═══ TEXT PROVIDED ═══

PRELIMINARY STATEMENT
Plaintiffs Talipot and Tierra are private investment vehicles that invested a combined $20
million in Theia International Group LLC (“Theia”) in the hopes of profiting from a
revolutionary satellite technology that Theia was developing. The investments failed, and
Plaintiffs have now sued six different entities and individuals – but not Theia or the two
executives at Theia who spoke with Plaintiffs about their prospective investments and allegedly
lied to them – in an effort to get their money back.

═══

According to the preliminary statement, what is the combined amount that Talipot and Tierra invested in Theia International Group LLC?

═══ GIVEN INFORMATION ═══

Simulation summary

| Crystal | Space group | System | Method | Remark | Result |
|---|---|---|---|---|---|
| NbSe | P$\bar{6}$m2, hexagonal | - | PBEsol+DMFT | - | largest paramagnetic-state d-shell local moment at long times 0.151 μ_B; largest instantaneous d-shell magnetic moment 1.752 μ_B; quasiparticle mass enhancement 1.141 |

═══

=== OUTPUT FOR THIS TASK ===
$20 million